According to Athreya, the study carried out by him and his colleagues could also have important practical implications. EIT cooling turns their trapped ion crystal into an improved platform for quantum simulations and sensing, significantly reducing the background thermal motion that typically hinders the performance of science protocols.

"The success of our experiment shows that EIT cooling is a robust technique that is not just limited to one or a few ions in a trap," Athreya explained. "The success of the technique with hundreds of ions in a challenging setting like the Penning trap is an encouraging indication that large ion crystals in other trapped ion experiments could also possibly be efficiently cooled and used for probing fundamental and many-body quantum physics."

The researchers are currently working on using their ion crystal as a sensitive detector for electric fields.
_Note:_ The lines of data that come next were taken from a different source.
| 4.88 | 0.296 | 0.298 | 0.315 | 0.322 | 0.322 | 0.291 |
| 5.12 | 0.314 | 0.313 | 0.337 | 0.317 | 0.290 | 0.258 |
| 5.38 | 0.328 | 0.313 | 0.317 | 0.269 | 0.250 | 0.249 |
| 5.62 | 0.299 | 0.283 | 0.276 | 0.251 | 0.259 | 0.252 |
| 5.88 | 0.250 | 0.264 | 0.265 | 0.287 | 0.263 | 0.202 |
| 6.12 | 0.257 | 0.303 | 0.285 | 0.262 | 0.185 | 0.116 |
| 6.38 | 0.335 | 0.283 | 0.214 | 0.143 | 0.086 | 0.060 |
| 6.62 | 0.216 | 0.148 | 0.083 | 0.051 | 0.039 | 0.036 |
| 6.88 | 0.042 | 0.038 | 0.022 | 0.021 | 0.023 | 0.025 |
| 7.12 | 0.004 | 0.007 | 0.010 | 0.013 | 0.017 | 0.020 |
| 7.38 | 0.000 | 0.003 | 0.007 | 0.010 | 0.014 | 0.017 |
| 7.62 | 0.000 | 0.002 | 0.006 | 0.009 | 0.012 | 0.014 |
| 7.88 | 0.000 | 0.002 | 0.005 | 0.008 | 0.010 | 0.012 |
| 8.12 | 0.000 | 0.002 | 0.004 | 0.007 | 0.009 | 0.011 |

Each element's vibrational spectrum in polymorph S8, from its velocities at 300 and 2450 K, over the harmonic spectrum of the same box at 0 K (grey). Each curve has an area of 1.

Each element's mean frequency is the first moment of its spectrum before smoothing, from 0.2 THz to a quarter above the highest harmonic mode. Broad tails count in it, so it can rise while the peaks fall. The table has it in THz, with the error from the scatter between parts of the run, and its change from the harmonic one.

| Element | Harmonic | 300 K | 850 K | 1375 K | 1900 K | 2450 K |
| --- | --- | --- | --- | --- | --- | --- |
| Pd | 4.73 | 4.66 ± 0.01 (−1.4%) | 4.56 ± 0.02 (−3.5%) | 4.43 ± 0.01 (−6.2%) | 4.29 ± 0.01 (−9.3%) | 4.05 ± 0.01 (−14.4%) |
| Os | 4.94 | 4.90 ± 0.02 (−0.7%) | 4.80 ± 0.01 (−2.9%) | 4.69 ± 0.01 (−5.1%) | 4.57 ± 0.01 (−7.5%) | 4.43 ± 0.01 (−10.3%) |

Further known sources of error: the dynamics' short sampling or drift.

Very weak electric fields can be produced by some dark matter candidates, such as hidden photons and axions, hence their apparatus could aid in the search for dark matter.

"We will also get back to engineering interactions between our ions to simulate complicated physics in the lab that is difficult or impossible to model on a classical (non-quantum) computer—so-called 'quantum simulation'," Gilmore told Phys.org. "In both pursuits, EIT cooling will play an important role for us. For the electric field sensing experiment we use the motion of the ions caused by the electric forces exerted on them to make our measurement."

Ions have thermal motion, which depends on their temperature, and this can be a source of noise in experiments. The researchers found that EIT cooling can reduce this background signal caused by thermal motion, enhancing and simplifying measurements. In a prior study, the researchers successfully detected weak electric fields using a method similar to that used for their temperature measurement. In the future, the same apparatus could be used to detect even weaker electric fields, as well as potentially to search for new physics.

"Quantum simulation style experiments also benefit from this reduced thermal noise," Gilmore explained. "Such experiments rely on producing fragile quantum correlations, or links, between the ions. These links can be disrupted or destroyed by thermal motion, which degrades the quality of the simulation. So again, getting to lower temperatures is helpful."